From an Australian animal to a rather surprising vegetable, here are the royal nicknames you never knew existed – until the family let them slip in public…
Princess Eugenie to Prince Andrew
Princess Eugenie paid tribute to her dad Prince Andrew, Duke of York on Instagram in honour of his recent birthday, and revealed her sweet nickname for him in the caption. ‘Happy Birthday to you Papa…🎂🎁 we are so proud of you in everything you have achieved in your 59 years!!’ newlywed Eugenie wrote. We wonder if her sister Beatrice uses the same term of endearment.
Prince George to himself
According to a new report from The Sun, Prince George and his sister were recently playing near their grandmother Carole Middleton’s house when the young prince wanted to play with a dog that walked past. The owner later revealed: ‘Just to be friendly I asked George his name, even though obviously I knew. To my astonishment, he said “I’m called Archie” with a big smile on his face… I don’t know why he calls himself Archie but kids often play with their names and I think it’s lovely.’ We agree!
Prince George to Prince William
On an official engagement in Leicester, Prince George’s mum Kate chatted to the assembled crowds, and one of them later told reporters: ‘Kate said that William was playing football with the children last night and one of them said, I think it was George, “Are you playing football tomorrow, Pops?”’ Pops! Our hearts just melted.
Prince George to Queen Elizabeth II
When he was two, little George had quite a hard time pronouncing the typical names he might use for his great-grandmother, Queen Elizabeth II – so he came up with a rather novel (and adorable) solution. During an interview for the Queen’s 90th birthday documentary, made by ITV, Kate revealed that her little boy calls Her Majesty ‘Gan-Gan’. Bless!
Prince William to Queen Elizabeth II
George isn’t the only one to have come up with an alternative name for the Queen. Daily Mail royal correspondent Richard Kay once reported that when a young Prince William fell over in the grounds of Buckingham Palace, he started calling for ‘Gary’. A guest who went to help asked who Gary was, to which the Queen herself is said to have responded: ‘I’m Gary. He hasn’t learned to say Granny yet.’
Kate to Prince William
Kate’s nickname for her husband is apparently one that millions of people across the country use for their other halves: ‘babe’. When the pair were at the Chelsea Flower Show in 2016, William asked Kate about a plant they were looking at and she responded: ‘Babe, we’ve got those. We’ve got loads of those.’
Prince William to Kate
Although he calls her Catherine in interviews, William also uses a similarly popular term of endearment for his wife, if his words on the steps of the Lindo Wing in 2013 are anything to go by. When introducing their first born to the world, the prince helped Kate back up the steps, calling her ‘poppet’ as he did so. He’s also been overheard calling her ‘darling’ in the past.
Meghan to Prince Harry
The Duchess of Sussex let slip the pet name she uses for Prince Harry while the pair were posing with the cast of the musical Hamilton after a special gala performance. Meghan thought she might be in the way of her husband when a group photograph was being taken, and so asked him: ‘Can you see, my love?’ Cute the entire stage cooing over their sweet exchange.
Doria Ragland to Meghan
Before Meghan closed down her Instagram account ahead of her nuptials to Prince Harry, she was known for sharing pictures of flowers, and revealed in one touching post that it was all down to her mum Doria. ‘My mum has always called me “Flower”,’ the actress wrote to her followers at the time. ‘Nickname since I was a little girl.’
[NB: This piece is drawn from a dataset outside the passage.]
"bonds_to_the_slab_Å": {"C–Ru": "1.89 to 2.23", "O–Ru": "2.13"}, "to_the_nearest_other_copy_Å": "2.26 to 2.63", "mean_bader_charge_e": -0.27, "work_function_eV": 6.43, "largest_move_of_a_slab_atom_Å": 0.51, "the_last_copy_is_bonded": "C to 3 Ru", "the_last_copy's_wavenumbers_cm-1": "308 322 403 445 446 1611", "structure_Å": "C 0.06 6.82 1.17; O 0.37 6.85 2.31; C 2.86 0.31 0.30; O 3.11 0.34 1.48; C 2.28 5.70 0.30; O 2.52 5.73 1.48; C 4.06 7.26 2.11; O 3.91 7.24 3.25; C -0.24 9.51 1.17; O 0.08 9.55 2.31; C 3.77 9.95 2.11; O 3.62 9.94 3.25; C 0.64 1.43 1.17; O 0.96 1.46 2.31; C 5.99 10.18 1.71; O 6.62 10.25 2.66; C 4.36 4.56 2.11; O 4.21 4.55 3.25; C 0.35 4.12 1.17; O 0.66 4.16 2.31; C 10.41 7.95 2.06; O 10.07 7.91 3.15; C 4.65 1.87 2.11; O 4.50 1.85 3.25; C 6.28 7.49 1.70; O 6.92 7.55 2.66; C 2.57 3.00 0.30; O 2.82 3.03 1.48; C 10.12 10.64 2.06; O 9.77 10.61 3.14; C 10.71 5.25 2.06; O 10.36 5.22 3.14; C 6.86 2.10 1.70; O 7.50 2.16 2.66; C 9.19 9.18 0.03; O 8.18 9.06 0.80; C 9.48 6.48 0.03; O 8.47 6.37 0.80; C 6.57 4.79 1.71; O 7.21 4.86 2.66; C 10.07 1.09 0.03; O 9.06 0.98 0.80; C 11.00 2.56 2.06; O 10.65 2.52 3.15; C 9.78 3.79 0.03; O 8.76 3.67 0.80; C 1.99 8.39 0.30; O 2.23 8.42 1.48"}}, {"copies": 25, "per_nm²": 18.5, "mean_of_all_copies_eV": {"rev-vdW-DF2": -1.13, "r²SCAN+rVV10": -1.29, "optB88-vdW": -1.07, "RPBE": -0.43}, "in_rev-vdW-DF2": {"copies_by_their_bonds": {"C to 1 Ru": 12, "C to 3 Ru": 8, "C to 4 Ru; O to 1 Ru": 4, "C to 2 Ru": 1}, "bonds_to_the_slab_Å": {"C–Ru": "1.84 to 2.38", "O–Ru": "2.14 to 2.19"}, "to_the_nearest_other_copy_Å": "2.21 to 2.69", "mean_bader_charge_e": -0.28, "work_function_eV": 6.25, "largest_move_of_a_slab_atom_Å": 1.58, "the_last_copy_is_bonded": "C to 2 Ru", "the_last_copy's_wavenumbers_cm-1": "223 289 391 524 612 1822", "structure_Å": "C 0.27 6.78 1.17; O 0.61 6.83 2.29; C 2.90 0.32 0.28; O 3.14 0.35 1.46; C 2.49 5.72 0.09; O 3.36 5.82 0.99; C 4.00 7.62 2.92; O 3.30 7.47 3.81; C -0.14 9.49 1.15; O 0.18 9.54 2.28; C 3.78 10.04 2.11; O 3.61 10.07 3.25; C 0.69 1.46 1.16; O 1.02 1.50 2.29; C 6.01 10.17 1.69; O 6.64 10.36 2.64; C 4.31 4.24 2.90; O 3.59 4.27 3.78; C 0.51 4.18 1.16; O 0.85 4.19 2.29; C 10.63 7.94 2.09; O 10.46 7.93 3.21; C 4.66 1.84 2.11; O 4.50 1.78 3.25; C 6.83 7.85 2.42; O 7.68 7.97 3.19; C 2.65 3.03 0.22; O 2.97 3.09 1.38; C 10.17 10.63 2.03; O 9.81 10.58 3.12; C 10.92 5.27 2.11; O 10.74 5.24 3.24; C 6.88 2.10 1.69; O 7.54 2.06 2.64; C 9.24 9.16 0.03; O 8.23 9.08 0.80; C 9.50 6.48 0.09; O 8.51 6.37 0.87; C 7.16 4.56 2.41; O 8.02 4.61 3.17; C 10.10 1.10 0.03; O 9.10 0.99 0.80; C 11.06 2.58 2.04; O 10.69 2.52 3.12; C 9.83 3.81 0.04; O 8.81 3.67 0.80; C 2.09 8.39 0.21; O 2.43 8.40 1.37; C 5.61 6.06 2.97; O 5.80 6.08 4.13"}}], "denser_layers": "The search stopped once further copies bound over 3.5 eV more weakly than a lone one on PET-MAD. Beyond 22 in the cell further copies are unbound against CO(g) in every method, so those rows are forced packings. A real layer may saturate well before that, or take up more by rebuilding the face further.", "whether_the_methods_agree_on_further_copies": {"margin_eV": 0.05, "on_each_member's_sign": {"agree": 5, "disagree": 2}, "on_each_pair's_order": {"agree": 18, "disagree": 2, "too_close_to_tell": 1}}, "at_equilibrium": {"about": "Which of these counts, or none, has the lowest free energy under 10 Pa of CO as an ideal gas. Every copy is given the last one's harmonic vibrations, or the nearest row's where that copy isn't bound as most are, with modes under 50 cm⁻¹ raised to that. The entropy of their arrangement is left out, so it's rough, and it says nothing of how fast the layer forms, or of whether it reacts instead. ", "°C": [200, 300, 400], "copies": {"rev-vdW-DF2": [16, 12, 12], "r²SCAN+rVV10": [16, 12, 12], "optB88-vdW": [12, 12, 12], "RPBE": [12, 8, 4]}, "the_next_lowest_in_rev-vdW-DF2": ["12, at +0.10 eV a cell", "16, at +0.96 eV a cell", "8, at +1.19 eV a cell"]}, "doubts": ["Some of these results are doubtful; see the notes after them."], "notes_on_the_results": {"doubts": ["With 22, 25 in the cell, atoms of the slab move by up to 1.6 Å, which the listed structures don't show. So those energies include a lifting of atoms or a rebuilding of the face, which wasn't searched for itself. They can lie several eV a cell above the lowest, so no further copy's energy is listed between such a row and the next."]}, "run_times": ["a search for a fragment's layers with the learned potential PET-MAD (136 atoms): 5,752 s on 16 vCPUs (AMD EPYC).", "anneals by molecular dynamics, and relaxations with a learned potential, and not DFT, 10 runs (82 to 130 atoms): 30 to 116 s each on one shared H100.", "relaxations with a learned potential, and not DFT, 10 runs (82 to 130 atoms): 1 to 5 s each on one shared H100.", "rev-vdW-DF2 relaxation of a slab in our DFT code, 41 runs (80 to 130 atoms): 45 to 784 s each on 16 vCPUs (AMD EPYC, Intel Xeon).", "rev-vdW-DF2 single point on a slab in our DFT code, with a search for lower electronic states, 12 runs (80 to 130 atoms): 31 to 1,191 s each on 16 vCPUs (AMD EPYC).", "r²SCAN+rVV10 single point on a slab in our DFT code, with a search for lower electronic states, 11 runs (80 to 130 atoms): 170 to 446 s each on 16 vCPUs (AMD EPYC).", "optB88-vdW single point on a slab in our DFT code, with a search for lower electronic states, 11 runs (80 to 130 atoms): 45 to 218 s each on 16 vCPUs (AMD EPYC, Intel Xeon).", "RPBE single point on a slab in our DFT code, with a search for lower electronic states, 11 runs (80 to 130 atoms): 39 to 134 s each on 16 vCPUs (AMD EPYC).", "rev-vdW-DF2 force constants of an adsorbate by finite differences in our DFT code, 10 runs (82 to 130 atoms): 285 to 672 s each on 16 vCPUs (AMD EPYC)."]}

Princess Diana to Prince William
It’s a quirky one, but the story behind it is super sweet – the late Princess of Wales used to refer to her eldest son as ‘Wombat’. ‘It began when I was two. I’ve been rightfully told because I can’t remember back that far,’ William explained during a 2007 interview with In a 2007 interview with Matt Lauer for NBC. ‘But when we went to Australia with our parents, and the wombat, you know, that’s the local animal. So I just basically got called that. Not because I look like a wombat, or maybe I do.’
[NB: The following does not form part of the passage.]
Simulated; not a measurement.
{"material": "amorphous Al₅₂Ca₃₉Ge₉ oxide", "family": "silicate glasses and oxynitrides", "design": {"base": "Al", "second": "Ge", "second_percent": 9, "third": "Ca", "third_percent": 39, "fourth": null, "fourth_percent": 0, "nitrogen": 0}, "nominal_atomic_percent": {"Al": 22.13, "Ca": 16.6, "Ge": 3.83, "O": 57.45}, "method": "One cell of this glass, which learned potentials quenched from the melt and DFT then relaxed. One cell's values scatter about the glass's. Springs kept the hot anions from pairing. So fast a quench leaves more disorder than a real glass has, and the composition may really crystallise or unmix. VASP then calculated the cells in r²SCAN+rVV10 at one k-point, without spin. A cell counts as relaxed if no force is over 0.15 eV/Å. A learned potential proposes how the ions follow a strain or a field, and directions in which it slides are pinned. That can leave one cell's modulus a fifth too high. The moduli are Voigt's averages, an upper bound. Neighbours are counted within 1.32 times the cation's usual distance to its three nearest anions, and their means are over the cations. The mean bond length averages each kind of bond's median. The formation energy is from the elements' crystals and molecules, whose runs had their own cutoff and k-meshes, with no correction. The electrons' responses are plain r²SCAN's. The spectrum is of independent electrons on a finer mesh, with the empty bands raised by HSE06's shift. Tauc's line is fitted where α is 30,000 to 200,000 per cm, and no gap is given where it ends well below the cells' lowest transitions. The index is at 633 nm, from ε∞ in a finite field, with that spectrum's dispersion.", "check_against_measurements": {"summary": "Against measurements on dense films and bulk glasses of oxides and oxynitrides, this method's mean error, and its root-mean-square error in a change, were: density 1% low and 5% (45 cases); Young's modulus 18% low and 21% (29 cases); index 1% high and 3% (34 cases); dielectric constant κ 3% low and 37% (76 cases); Tauc gap 13% low and 23% (31 cases, and 1 with no value). Over amorphous materials of all sorts, they were 1% high and 2% for 50 bond lengths, and 1% high and 13% for 53 coordination numbers. No formation energy or thermal conductivity was compared.", "properties": {"density": {"bar": "met", "least_change_taken_as_resolved": "12%"}, "Young's modulus": {"bar": "missed, with an error in a change of 21% (23% among films), against a bar of 11% and 64% for predicting no change", "least_change_taken_as_resolved": "26%"}, "refractive index": {"bar": "missed, with an error in a change of 4.1% among films, against a bar of 3.5% and 19% for predicting no change", "least_change_taken_as_resolved": "7%"}, "dielectric constant κ": {"bar": "missed, with an error in a change of 37% (45% among films), against a bar of 15% and 90% for predicting no change", "least_change_taken_as_resolved": "57%"}, "Tauc gap": {"bar": "missed, with an error in a change of 23%, against a bar of 9% and 39% for predicting no change", "least_change_taken_as_resolved": "26%"}, "mean bond length": {"bar": "missed, with an error in a change of 2.7% among films, against a bar of 2% and 22% for predicting no change", "least_change_taken_as_resolved": "4%"}, "mean coordination number": {"bar": "missed, with an error in a change of 13% (15% among films), against a bar of 10% and 69% for predicting no change", "least_change_taken_as_resolved": "17%"}}}, "atoms_in_the_cell": {"Al": 22, "Ca": 16, "Ge": 4, "O": 57}, "density_g_per_cm3": 3.143, "youngs_modulus_gpa": 85.078, "mean_coordination": 4.81, "mean_bond_length_angstrom": 2.048, "formation_energy_ev_per_atom": -3.112, "static_dielectric_constant": 9.582, "refractive_index": 1.703, "tauc_gap_ev": 5.261, "bulk_modulus_gpa": 79.231, "shear_modulus_gpa": 32.201, "electronic_dielectric_constant": 2.846, "hse06_gap_between_levels_at_gamma_ev": 4.66, "failures": [], "structure_from_the_learned_potential": {"cubic_cell_side_angstrom": 10.9, "positions_angstrom": {"Al": [[3.327, 6.648, 6.887], [7.547, 3.949, 9.136], [9.958, 10.547, 6.294], [10.898, 1.593, 1.955], [3.714, 5.793, 0.404], [1.62, 9.481, 7.203], [4.971, 4.762, 9.015], [9.219, 7.711, 0.37], [2.491, 4.792, 4.581], [10.543, 3.596, 4.65], [9.466, 2.224, 10.147], [4.296, 9.128, 1.85], [7.152, 3.403, 4.779], [9.762, 6.515, 2.976], [5.801, 0.106, 10.672], [5.934, 8.243, 6.716], [9.489, 2.081, 6.939], [8.855, 1.06, 4.036], [1.902, 6.882, 2.235], [10.041, 5.086, 7.636], [7.345, 6.826, 8.576], [1.305, 0.783, 9.546]], "Ca": [[6.504, 0.74, 7.169], [8.722, 4.0, 1.796], [0.911, 9.633, 1.448], [1.668, 1.063, 4.774], [4.064, 2.01, 9.175], [1.605, 3.748, 0.055], [5.187, 3.373, 1.585], [1.416, 7.007, 9.674], [5.055, 6.237, 3.779], [6.127, 7.332, 0.229], [1.812, 3.841, 7.449], [0.735, 7.6, 5.283], [9.357, 9.774, 9.092], [7.367, 9.203, 3.944], [4.015, 9.115, 9.232], [4.129, 9.851, 4.682]], "Ge": [[8.407, 6.361, 5.61], [3.096, 1.054, 1.502], [8.317, 10.588, 1.412], [4.327, 2.6, 5.535]], "O": [[8.706, 0.326, 7.342], [1.952, 5.841, 0.815], [2.929, 2.78, 1.683], [3.816, 10.676, 2.477], [10.096, 2.207, 3.421], [5.962, 3.307, 8.645], [2.205, 0.263, 0.126], [6.117, 9.752, 5.869], [4.128, 4.14, 4.662], [7.636, 0.409, 2.873], [7.607, 0.198, 10.804], [4.598, 7.417, 5.91], [6.969, 3.441, 3.064], [4.8, 1.349, 0.519], [2.752, 6.082, 3.476], [2.051, 5.816, 5.966], [3.948, 4.271, 10.391], [10.722, 8.402, 10.719], [5.233, 9.437, 0.382], [5.338, 8.451, 3.095], [1.424, 0.793, 2.518], [6.42, 5.619, 9.586], [8.94, 2.767, 8.492], [6.045, 2.506, 5.782], [5.356, 0.138, 8.989], [7.302, 5.078, 5.305], [0.444, 5.193, 8.768], [10.0, 6.317, 6.316], [5.913, 8.036, 8.44], [3.841, 5.326, 7.854], [8.071, 3.267, 10.71], [8.633, 7.296, 4.127], [1.384, 3.453, 4.655], [2.077, 10.529, 8.478], [9.981, 0.142, 1.559], [9.131, 6.269, 1.363], [8.487, 2.266, 5.322], [1.98, 9.661, 5.497], [10.288, 3.714, 6.467], [10.738, 9.223, 7.133], [3.475, 2.46, 7.023], [8.404, 5.322, 8.243], [0.354, 7.443, 2.922], [3.87, 1.193, 4.659], [8.213, 7.747, 9.832], [10.891, 1.15, 6.304], [2.397, 7.946, 7.707], [10.434, 0.763, 9.721], [10.523, 2.745, 0.685], [5.028, 5.741, 1.559], [3.839, 7.145, 10.254], [2.731, 8.331, 1.755], [1.792, 2.409, 9.237], [8.294, 8.833, 1.519], [7.531, 7.399, 6.739], [9.944, 4.918, 3.676], [9.338, 10.397, 4.676]]}}, "structure_relaxed_by_dft": {"cubic_cell_side_angstrom": 10.88, "positions_angstrom": {"Al": [[3.325, 6.623, 6.874], [7.538, 3.942, 9.126], [9.939, 10.522, 6.273], [0.005, 1.596, 1.953], [3.708, 5.774, 0.401], [1.616, 9.458, 7.188], [4.97, 4.739, 8.988], [9.204, 7.695, 0.367], [2.481, 4.777, 4.565], [10.51, 3.581, 4.649], [9.442, 2.213, 10.129], [4.292, 9.108, 1.843], [7.144, 3.41, 4.774], [9.731, 6.51, 2.973], [5.793, 0.108, 10.648], [5.917, 8.231, 6.71], [9.472, 2.08, 6.931], [8.829, 1.069, 4.02], [1.89, 6.876, 2.228], [10.034, 5.083, 7.632], [7.33, 6.814, 8.555], [1.293, 0.77, 9.531]], "Ca": [[6.486, 0.749, 7.169], [8.716, 3.986, 1.793], [0.904, 9.618, 1.464], [1.674, 1.059, 4.773], [4.044, 2.0, 9.166], [1.582, 3.757, 0.032], [5.184, 3.358, 1.588], [1.419, 7.008, 9.662], [5.054, 6.221, 3.77], [6.122, 7.321, 0.232], [1.812, 3.823, 7.436], [0.754, 7.576, 5.269], [9.338, 9.748, 9.069], [7.345, 9.191, 3.94], [4.004, 9.102, 9.223], [4.126, 9.833, 4.662]], "Ge": [[8.4, 6.351, 5.608], [3.085, 1.052, 1.502], [8.297, 10.569, 1.409], [4.326, 2.591, 5.517]], "O": [[8.688, 0.332, 7.321], [1.947, 5.832, 0.814], [2.912, 2.787, 1.666], [3.821, 10.653, 2.472], [10.071, 2.216, 3.403], [5.957, 3.282, 8.626], [2.2, 0.249, 0.122], [6.094, 9.745, 5.869], [4.124, 4.136, 4.65], [7.604, 0.421, 2.865], [7.594, 0.206, 10.773], [4.588, 7.398, 5.893], [6.962, 3.443, 3.059], [4.792, 1.348, 0.518], [2.737, 6.081, 3.474], [2.047, 5.792, 5.958], [3.936, 4.26, 10.36], [10.709, 8.394, 10.7], [5.237, 9.42, 0.382], [5.337, 8.424, 3.084], [1.423, 0.79, 2.522], [6.411, 5.598, 9.568], [8.93, 2.766, 8.481], [6.045, 2.496, 5.764], [5.334, 0.133, 8.969], [7.274, 5.078, 5.312], [0.459, 5.18, 8.772], [9.996, 6.32, 6.319], [5.883, 8.001, 8.432], [3.84, 5.297, 7.829], [8.049, 3.251, 10.699], [8.606, 7.29, 4.119], [1.376, 3.438, 4.638], [2.074, 10.497, 8.467], [9.959, 0.15, 1.559], [9.099, 6.254, 1.361], [8.493, 2.29, 5.307], [1.979, 9.643, 5.481], [10.278, 3.715, 6.465], [10.717, 9.2, 7.12], [3.468, 2.434, 7.007], [8.393, 5.314, 8.227], [0.343, 7.44, 2.91], [3.872, 1.189, 4.628], [8.199, 7.735, 9.809], [10.87, 1.15, 6.288], [2.396, 7.924, 7.687], [10.404, 0.754, 9.702], [10.503, 2.735, 0.675], [5.021, 5.722, 1.558], [3.827, 7.139, 10.246], [2.724, 8.321, 1.754], [1.781, 2.398, 9.218], [8.277, 8.812, 1.512], [7.52, 7.396, 6.734], [9.92, 4.921, 3.689], [9.314, 10.384, 4.654]]}}, "run_times": ["melt and quench on the learned potential PET-MAD-S 1.6 (with VASP's single points, to correct its pressure), 6 runs (98 to 101 atoms): 3,943 to 7,319 s each on 4 vCPUs (AMD EPYC, Intel Xeon).", "r²SCAN+rVV10 relaxation in VASP, 6 runs (98 to 101 atoms): 380 to 1,395 s each on 16 vCPUs (AMD EPYC, Intel Xeon).", "r²SCAN response to a field in VASP, 4 runs (99 to 101 atoms): 1,224 to 2,472 s each on 16 vCPUs (AMD EPYC, Intel Xeon).", "r²SCAN+rVV10 force constants in VASP, 4 runs (99 to 101 atoms): 1,321 to 1,486 s each on 16 vCPUs (AMD EPYC).", "r²SCAN+rVV10 elastic constants in VASP, 5 runs (98 to 101 atoms): 1,530 to 2,615 s each on 16 vCPUs (AMD EPYC, Intel Xeon).", "HSE06 levels in VASP, 4 runs (99 to 101 atoms): 141 to 243 s each on 16 vCPUs (AMD EPYC).", "r²SCAN optical spectrum in VASP, 4 runs (99 to 101 atoms): 623 to 701 s each on 16 vCPUs (AMD EPYC, Intel Xeon).", "r²SCAN+rVV10 elastic constants in VASP, with no result: 1,983 s on 16 vCPUs (AMD EPYC)."]}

Prince Philip to Queen Elizabeth
We’ve saved what is possibly the best until last. Those who have seen Dame Helen Mirren’s biopic The Queen will remember a scene where the couple were in bed at Balmoral, and Philip asked Elizabeth to ‘Move over, Cabbage.’ Royal biographer Robert Lacey later told The Sunday Times: ‘Yes, I’ve heard that is how he will sometimes refer to her.’ Turns our art really does imitate life.